The Russians and the 2016 US elections
Donald Trump and the Republican Party are in denial, but a big part of their cover story has been blown away with the indictment of three companies and 13 Russian citizens for undue foreign meddling in the 2016 elections and related crimes. We should expect those who have repackaged libel and presented it as “alternative facts” to continue their ugly divorce with reality.
The indictment, which will surely not be the special prosecutor’s last — even if Mr. Mueller is fired and someone replaces him in that office — did not name any American accomplices. The full extent and nature of the relationship between the Trump campaign and Russian agents remains unknown.
The indictment describes a much farther reaching Russian destabilization effort, however, one that is ongoing to this day. It describes online agents’ generalized campaign of defamation, disinformation and manipulation of US public discourse. It describes Russian agents coming into the United States to participate in American electoral politics, in violation of foreign agent registration, campaign finance disclosure and US immigration laws. It describes campaign ad purchases through such giant US companies as Google and Facebook, in violation of US election laws because these were foreign entities doing the purchasing. It describes various forms of identity theft, from the blatantly illegal hijacking of real persons’ Facebook accounts to boost their fake organizations, to the legal gray zone of posing as supporters of Trump, Bernie Sanders or other candidates or of social movements of the left or right.

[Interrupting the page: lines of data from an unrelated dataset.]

DFT results

DFT (PBEsol) run on Ta2CN (P3m1) finished: volume = 13 Å3/atom
MACE-MPA-0 (machine-learned potential) run on rhombohedral Ni3S2, (0001)-plane biaxial strain: -3% finished: volume = 13 Å3/atom; vs measured: unstrained Ni3S2 (R32): volume 13.50 Å³/atom (diffraction)
PBE+U run on VZnSr3O6 (#9) finished: volume = 14 Å3/atom
MACE-MPA-0 (machine-learned potential) run on Pb2SnTiO6 (P4mm) finished: volume = 14 Å3/atom
DFT (PBEsol) run on NiPt (R-3m) finished: volume = 13 Å3/atom
PBE+D3(BJ) run on Cs2SnPbCl3Br3 (Pm), at 3 GPa finished: volume = 32 Å3/atom
Tersoff (force field) run on ordered Ge0.4Si0.6 (#12), (001)-plane biaxial strain: +1% finished: volume = 21 Å3/atom
DFT (LDA) run on Al2TeSe (R3m) finished: volume = 27 Å3/atom
revPBE+D3(BJ) run on anatase-type SnO2, (001)-plane biaxial strain: +1.2% finished: volume = 14 Å3/atom; vs measured: unstrained SnO2 (P42/mnm): volume 11.92 Å³/atom (diffraction)
DFT (PBE) run on In2Al3As5 (C2) finished: volume = 26 Å3/atom
DFT (PBEsol) run on siderite (FeCO3) (#167) finished: volume = 9 Å3/atom; vs measured: volume 9.75 Å³/atom (diffraction)
PET-OMAD-S (machine-learned potential) run on W4RbCsS12 (#216) finished: volume = 27 Å3/atom
DFT (PBE) run on CrB-type SrSi finished: volume = 28 Å3/atom; vs measured: volume 27.64 Å³/atom (diffraction)
DFT (PBEsol) run on NbTiHf2N4 (#47), (100)-plane biaxial strain: -1% finished: volume = 11 Å3/atom
DFT (LDA) run on InSc2YN4 (#119) finished: volume = 12 Å3/atom
PET-OMat-S (machine-learned potential) run on YSc7N8 (P2/m), -4.5% biaxial strain in the (001) plane finished: volume = 11 Å3/atom
PET-OMAD-S (machine-learned potential) run on CuPt7 (Fm-3m), -0.5% uniaxial strain along [110] finished: volume = 15 Å3/atom; vs measured: unstrained CuPt7 (Fm-3m): volume 14.77 Å³/atom (diffraction)
DFT (PBEsol) run on ordered Ga0.5Al0.5 (#166), (10-10)-plane biaxial strain: -1.5% finished: volume = 17 Å3/atom
PET-OMat-S (machine-learned potential) run on In2NTe (#166) finished: volume = 21 Å3/atom
PBE+D2 run on 4H-Ag (#194), input structure in space group P63/mmc finished: volume = 18 Å3/atom; vs measured: volume 18.04 Å³/atom (diffraction)
DFT (r2SCAN) run on hexagonal MnPtGa (P63/mmc), spins ferromagnetic finished: volume = 15 Å3/atom; vs measured: MnPtGa (P63/mmc): volume 15.08 Å³/atom (diffraction)
DFT (PBEsol) run on Zr2SrBaO6 (#38), +1.5% strain applied along the [010] axis finished: volume = 15 Å3/atom
DFT (PBE) run on V2HfSi2 (#57) finished: volume = 15 Å3/atom
EAM (force field) run on AlTi (#187), (11-20)-plane biaxial strain: +0.8% finished: volume = 18 Å3/atom
MACE-MPA-0 (machine-learned potential) run on tetragonal TiBaO3 (#99), (100)-plane biaxial strain: +1% finished: volume = 14 Å3/atom; vs measured: unstrained TiBaO3 (P4mm): volume 12.85 Å³/atom (diffraction)
DFT (PBEsol) run on Hf2ZrN4 (#160) finished: volume = 13 Å3/atom
DFT (r2SCAN) run on cubic NbC finished: volume = 11 Å3/atom; vs measured: volume 11.16 Å³/atom (diffraction)
DFT (PBEsol) run on HfFe2PbO6 (#155) finished: volume = 11 Å3/atom
DFT (PBE) run on CSi3 (#12) finished: volume = 16 Å3/atom
DFT (PBEsol) run on cubic HgTe (#216) finished: volume = 34 Å3/atom; vs measured: volume 33.50 Å³/atom (diffraction)
DFT (PBEsol) run on NbW3Mo2 (Amm2), +0.75% uniaxial strain along [010] finished: volume = 16 Å3/atom
DFT (LDA) run on Sc3RuIr2P3 (Amm2), -1% biaxial strain in the (010) plane finished: volume = 14 Å3/atom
O'3-NaNiO2(1 0 0) surface [C2/m], film thickness 5.0 Å / HSE03 / net magnetic moment μ 0.25 Bohr magnetons per atom
Na2CdPb [F-43m] / r²SCAN / unit cell dimension a 7.366 Å [measured: a = 7.39 Å (diffraction)]
GeO [P4/nmm], atomically thin sheet, 1 monolayer / r2SCAN+rVV10 / mean nearest-neighbour (NN) spacing 2.059 Å / thickness excluding van der Waals radii 2.117 Å / unit cell dimension a 3.533 Å
B4PN3 [P-43m] / GGA-PBEsol / ε∞ (isotropic average) 6.175
SnPt2Se6 [P-3m1], neutral O interstitial, 36-atom cell, from the pure elements / MACE-MPA-0 (machine-learned potential) (remark: doubtful: it includes the strain energy of another functional's geometry) / E_form -0.18 eV
InGaSSe [R3m], atomically thin sheet, number of layers: 2 / PBE+D3(BJ) (remark: doubtful) / electron affinity 4.70 eV
In2GaP2As(0 1 0) surface [Imm2], film thickness 6.1 Å / r²SCAN / electron affinity 4.40 eV
In6Te3Se2S [P3m1] / PBE+D3(BJ) / Hill-averaged shear modulus GH 14.18 GPa / isotropic Young's modulus in the Voigt–Reuss–Hill (VRH) scheme 36.01 GPa / elastic constant C11 58.13 GPa / elastic constant C12 18.50 GPa / elastic constant C13 13.97 GPa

First-principles data

Crystal, Symmetry, Case, Theory, Remark, Quadrupole coupling eQVzz/h of ²⁷Al [MHz], Net spin on the atom (in its Voronoi cell) [electrons]
sapphire (Al2O3), -, "H_{i}-H_{i} associate, charge +1, spin 1/2, about C1 symmetry, nucleus: Al with 6 O at 1.90 to 1.93 Å and 1 H at 1.98 Å, 1.98 Å from the atom with the most spin", DD-PBE0 on HSE06 geometries, this charge is never the stable one, 0.24, -0.002
wurtzite AlN, P63mc, "interstitial C, charge +3, spin 1/2, about C3v symmetry, nucleus: Al with 4 N at 1.86 to 2.01 Å, 2.45 Å from the atom with the most spin, mean of 3 alike", r2SCAN on HSE06 geometries, "this charge is never the stable one; a lower, rearranged state exists", 13.6, 0.017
Computed values

We ran r2SCAN on Mn2IrP2 (space group P42/nmc) and found that its E_f is -0.58 eV atom⁻¹.

We ran r2SCAN+rVV10 on CsK2Br3 (space group Cmcm) and found that its E_f is -1.89 eV atom⁻¹.

We ran r2SCAN on cubic RuRh3Ga4 (space group Im-3m, no. 229) and found that its E_f is -0.68 eV atom⁻¹.

We ran r2SCAN on tetragonal Ra2AcTaO6 (space group I4/m, no. 87) and found that its E_f is -3.27 eV atom⁻¹.

When Ca3NTe (space group Pm-3m) is calculated with PBE, the E_f is -1.03 eV atom⁻¹.

When monoclinic AuTlAs (space group P21/c, no. 14) is calculated with r2SCAN+rVV10, the E_f is -0.06 eV atom⁻¹.

We ran HSE06 on monoclinic SrB2O3F2 (space group P21, no. 4) and found that its E_f is -3.08 eV atom⁻¹.

When tetragonal LiAgSe (space group P4/nmm, no. 129) is calculated with r2SCAN, the E_f is -0.76 eV atom⁻¹.

We ran r2SCAN on orthorhombic Eu4NiPt3 (space group Pmm2, no. 25) and found that its E_f is -0.81 eV atom⁻¹.

We ran r2SCAN+rVV10 on monoclinic Na2AgCu3O6 (space group C2/m, no. 12) and found that its E_f is -0.96 eV atom⁻¹.

When NiBO3 (space group R-3) is calculated with PBE, the E_f is -1.49 eV atom⁻¹.

When trigonal LaGeBr (space group P-3m1, no. 164) is calculated with vdW-DF-cx, the E_f is -1.34 eV atom⁻¹.

We ran r2SCAN on Li2FeBr4 (space group Cmmm) and found that its E_f is -1.30 eV atom⁻¹.

We ran r2SCAN on Hf2AlC MAX phase (space group P63/mmc, no. 194) and found that its E_f is -0.77 eV atom⁻¹.

When orthorhombic TiTaCo (space group Fddd, no. 70) is calculated with PBE, the E_f is -0.24 eV atom⁻¹.

When MoAu2Al7 (space group I4/mmm) is calculated with r2SCAN, the E_f is -0.29 eV atom⁻¹.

First-principles data

| formula | symmetry | case | functional | remark | substitutional energy [eV] |
|---|---|---|---|---|---|
| body-centered tetragonal In | - | substitutional gallium impurity, 1-in-32 replacement | r²SCAN | - | 0.3 |
| WMoS2Te2 | P21/m | Sc substituting for Mo, 1 in 4 | LDA | doubtful: it includes the strain energy of another functional's geometry | -1.1 |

Americans — the government, the political parties, social movements, media and individuals — need to strengthen the defenses against this sort of thing, and not only when it’s practiced by foreigners. Americans should not get away with such sordid games within the US body politic either, and the United States should not behave this way abroad.
There are two big dangers here. One is a ruinous over-reaction that leads the United States to spend trillions of dollars that it really doesn’t have for an escalated series of conflicts with Russia. The other is that, in the name of security, authoritarian individuals or institutions will shut down debate so as to enhance their own power.
Those who have been disloyal, dishonest or just plain gullible ought to be identified as such and penalized appropriately. In most cases the proper remedy is just pubic disrepute. There should be consequences for libel. Assumed names should be traceable back to their real world originators.
We don’t actually know, and may never know, if foreign manipulation swung the close 2016 US presidential election. We ought to know that this manipulation played upon weaknesses in the US political system and the personal flaws of prominent actors within it. Americans caused these weaknesses, not foreigners. Americans must solve the problem.